What the task asks:
Use the passage about Haley's hair to answer these questions briefly.
1. On which website's page did Hollifield post her appeal for help?
2. How many daughters does the local mom who offered to help have?
3. What finished off Haley's new look?

In a recent post on her Facebook page, Hollifield — a self-professed "clueless white momma" — asked her "Black Friends of Social Media" for help caring for her now 2-year-old daughter's hair, according to Yahoo. She explained that she'd asked friends, and even strangers, for help and tried every product recommendation she could find, but felt the "trauma of her daily hair combing" left both her and Haley beyond frustrated, and that, still, her daughter's hair soon ended up "tangly and clumpy" despite her best efforts.

Though Hollifield was no doubt hoping for some help, what happened next was even better than she'd expected: a local black mom with three young daughters of her own offered to come to Hollifield's house and teach her how to style Haley's hair.

Hollifield gratefully took her up on her offer, and so Monica Hunter soon showed up with hair products, accessories, and a whole lot of mom-support. Hunter told Yahoo that she wanted to see Haley in person because "it was important to [her] to touch Haley’s hair," in order to give Hollifield advice that would actually be valuable, since, as she noted, "some hair is really soft, some is really kinky. With some, the coils are loose, with some, they’re tight."

By the time she had finished, Haley had herself a new style involving oils, some ponytails, and a cute headband to finish off the look, but more importantly, Hollifield had a ton of new knowledge. Hunter taught her, for example, that she needed to wash her daughter's hair less to maintain its moisture, and to avoid the daily combing both she and Haley hated.

Dataset excerpts:
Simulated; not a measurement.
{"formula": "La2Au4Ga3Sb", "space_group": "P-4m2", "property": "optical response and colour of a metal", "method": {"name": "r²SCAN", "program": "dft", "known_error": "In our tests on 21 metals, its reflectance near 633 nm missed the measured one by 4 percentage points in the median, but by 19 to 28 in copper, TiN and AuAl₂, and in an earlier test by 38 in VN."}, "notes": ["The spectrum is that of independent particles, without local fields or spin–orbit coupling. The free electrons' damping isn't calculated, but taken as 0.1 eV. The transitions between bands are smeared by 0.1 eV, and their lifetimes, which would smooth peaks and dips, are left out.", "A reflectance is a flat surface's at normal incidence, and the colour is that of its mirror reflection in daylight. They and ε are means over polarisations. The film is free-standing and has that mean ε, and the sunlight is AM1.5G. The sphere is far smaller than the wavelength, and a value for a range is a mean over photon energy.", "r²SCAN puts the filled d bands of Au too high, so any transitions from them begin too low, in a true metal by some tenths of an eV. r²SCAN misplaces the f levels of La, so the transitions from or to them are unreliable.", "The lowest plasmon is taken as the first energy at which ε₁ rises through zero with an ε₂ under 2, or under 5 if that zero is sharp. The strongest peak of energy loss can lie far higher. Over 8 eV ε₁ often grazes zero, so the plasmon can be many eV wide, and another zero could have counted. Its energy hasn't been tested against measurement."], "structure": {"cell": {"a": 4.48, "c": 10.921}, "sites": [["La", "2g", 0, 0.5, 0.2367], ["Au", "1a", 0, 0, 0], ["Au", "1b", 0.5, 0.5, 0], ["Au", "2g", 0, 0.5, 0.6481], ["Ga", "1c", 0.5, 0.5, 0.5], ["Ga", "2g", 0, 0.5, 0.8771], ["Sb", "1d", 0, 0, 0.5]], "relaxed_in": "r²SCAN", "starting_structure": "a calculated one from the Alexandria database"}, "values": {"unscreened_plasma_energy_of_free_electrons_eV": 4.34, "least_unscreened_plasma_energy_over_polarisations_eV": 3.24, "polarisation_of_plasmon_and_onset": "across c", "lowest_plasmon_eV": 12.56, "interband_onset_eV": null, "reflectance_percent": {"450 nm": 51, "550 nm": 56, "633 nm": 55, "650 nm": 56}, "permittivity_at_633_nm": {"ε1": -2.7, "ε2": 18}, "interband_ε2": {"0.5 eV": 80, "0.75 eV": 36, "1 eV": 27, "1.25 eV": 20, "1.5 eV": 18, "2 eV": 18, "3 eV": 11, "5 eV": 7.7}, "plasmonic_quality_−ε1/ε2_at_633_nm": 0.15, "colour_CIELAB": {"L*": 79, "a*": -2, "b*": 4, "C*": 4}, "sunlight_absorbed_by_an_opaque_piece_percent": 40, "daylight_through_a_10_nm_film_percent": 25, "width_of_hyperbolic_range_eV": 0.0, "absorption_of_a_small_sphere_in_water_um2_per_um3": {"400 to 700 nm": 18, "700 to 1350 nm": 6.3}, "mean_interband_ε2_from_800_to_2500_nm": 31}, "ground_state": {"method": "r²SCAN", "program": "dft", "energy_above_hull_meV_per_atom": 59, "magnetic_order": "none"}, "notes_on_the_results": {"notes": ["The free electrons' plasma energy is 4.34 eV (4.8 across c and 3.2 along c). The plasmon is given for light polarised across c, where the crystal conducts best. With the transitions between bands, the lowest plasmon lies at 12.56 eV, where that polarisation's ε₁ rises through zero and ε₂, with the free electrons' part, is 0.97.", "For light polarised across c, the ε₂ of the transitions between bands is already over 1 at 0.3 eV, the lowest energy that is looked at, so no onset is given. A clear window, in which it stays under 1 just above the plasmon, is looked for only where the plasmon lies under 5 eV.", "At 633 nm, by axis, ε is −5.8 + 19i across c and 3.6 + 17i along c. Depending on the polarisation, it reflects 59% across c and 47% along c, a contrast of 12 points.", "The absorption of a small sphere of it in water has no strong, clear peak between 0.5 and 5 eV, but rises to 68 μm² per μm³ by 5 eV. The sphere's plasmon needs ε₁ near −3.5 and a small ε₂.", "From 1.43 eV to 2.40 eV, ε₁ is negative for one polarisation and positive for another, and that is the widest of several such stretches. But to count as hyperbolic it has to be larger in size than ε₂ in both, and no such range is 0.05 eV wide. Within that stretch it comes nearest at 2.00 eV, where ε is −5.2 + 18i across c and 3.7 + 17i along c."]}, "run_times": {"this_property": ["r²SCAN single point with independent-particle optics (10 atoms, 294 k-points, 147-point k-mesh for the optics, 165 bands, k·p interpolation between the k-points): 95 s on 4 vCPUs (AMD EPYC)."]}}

---

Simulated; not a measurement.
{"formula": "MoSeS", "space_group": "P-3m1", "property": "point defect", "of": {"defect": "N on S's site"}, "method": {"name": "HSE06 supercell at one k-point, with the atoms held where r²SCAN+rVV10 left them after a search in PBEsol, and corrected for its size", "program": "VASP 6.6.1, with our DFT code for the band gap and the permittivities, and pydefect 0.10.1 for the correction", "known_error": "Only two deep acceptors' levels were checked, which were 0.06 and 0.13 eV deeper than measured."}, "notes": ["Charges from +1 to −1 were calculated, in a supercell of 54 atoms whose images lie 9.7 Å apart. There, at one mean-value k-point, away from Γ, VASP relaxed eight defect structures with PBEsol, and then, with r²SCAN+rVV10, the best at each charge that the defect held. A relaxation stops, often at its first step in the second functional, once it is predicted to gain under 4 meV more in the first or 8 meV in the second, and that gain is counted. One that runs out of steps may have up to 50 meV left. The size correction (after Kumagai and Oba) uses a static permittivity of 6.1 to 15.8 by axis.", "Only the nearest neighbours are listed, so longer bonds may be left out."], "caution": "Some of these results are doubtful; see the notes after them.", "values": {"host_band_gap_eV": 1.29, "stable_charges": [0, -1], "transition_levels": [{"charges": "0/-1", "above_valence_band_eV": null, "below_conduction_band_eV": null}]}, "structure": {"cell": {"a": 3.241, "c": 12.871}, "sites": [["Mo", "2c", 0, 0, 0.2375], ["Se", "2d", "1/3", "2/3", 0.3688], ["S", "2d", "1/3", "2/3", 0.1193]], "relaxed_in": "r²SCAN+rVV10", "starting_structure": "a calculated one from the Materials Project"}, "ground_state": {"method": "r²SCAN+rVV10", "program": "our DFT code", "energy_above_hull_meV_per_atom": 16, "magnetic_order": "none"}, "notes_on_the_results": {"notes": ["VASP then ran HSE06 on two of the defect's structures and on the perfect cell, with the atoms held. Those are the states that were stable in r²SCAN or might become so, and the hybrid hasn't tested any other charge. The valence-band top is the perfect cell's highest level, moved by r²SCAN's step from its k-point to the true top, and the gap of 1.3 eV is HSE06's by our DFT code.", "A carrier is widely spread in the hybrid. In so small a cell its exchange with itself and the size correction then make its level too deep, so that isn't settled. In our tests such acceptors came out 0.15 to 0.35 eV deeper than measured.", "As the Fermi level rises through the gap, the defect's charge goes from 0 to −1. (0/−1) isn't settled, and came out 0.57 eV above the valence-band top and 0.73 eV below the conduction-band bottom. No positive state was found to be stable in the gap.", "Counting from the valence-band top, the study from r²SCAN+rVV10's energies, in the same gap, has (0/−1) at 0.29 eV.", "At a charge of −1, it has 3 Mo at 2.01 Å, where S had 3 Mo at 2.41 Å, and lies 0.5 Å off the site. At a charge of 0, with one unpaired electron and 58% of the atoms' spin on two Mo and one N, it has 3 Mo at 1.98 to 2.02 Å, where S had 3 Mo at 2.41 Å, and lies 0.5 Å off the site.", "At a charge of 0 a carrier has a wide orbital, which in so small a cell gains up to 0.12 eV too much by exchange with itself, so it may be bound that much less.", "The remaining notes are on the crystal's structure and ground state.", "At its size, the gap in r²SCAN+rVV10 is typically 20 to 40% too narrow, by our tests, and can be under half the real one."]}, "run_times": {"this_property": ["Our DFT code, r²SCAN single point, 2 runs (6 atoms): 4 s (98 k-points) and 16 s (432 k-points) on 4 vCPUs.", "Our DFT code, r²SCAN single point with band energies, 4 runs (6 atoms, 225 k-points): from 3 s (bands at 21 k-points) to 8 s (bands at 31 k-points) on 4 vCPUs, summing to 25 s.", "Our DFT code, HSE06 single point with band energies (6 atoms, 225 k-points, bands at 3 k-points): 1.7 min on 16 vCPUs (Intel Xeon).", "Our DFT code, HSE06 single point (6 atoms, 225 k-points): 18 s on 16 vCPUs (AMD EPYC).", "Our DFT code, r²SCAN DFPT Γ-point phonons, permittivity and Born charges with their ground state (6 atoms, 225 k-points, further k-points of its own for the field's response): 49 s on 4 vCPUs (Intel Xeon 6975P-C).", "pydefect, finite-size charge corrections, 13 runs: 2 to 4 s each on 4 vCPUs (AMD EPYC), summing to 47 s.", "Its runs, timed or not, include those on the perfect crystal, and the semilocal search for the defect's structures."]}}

Response area:
1. Facebook
2. Three
3. A cute headband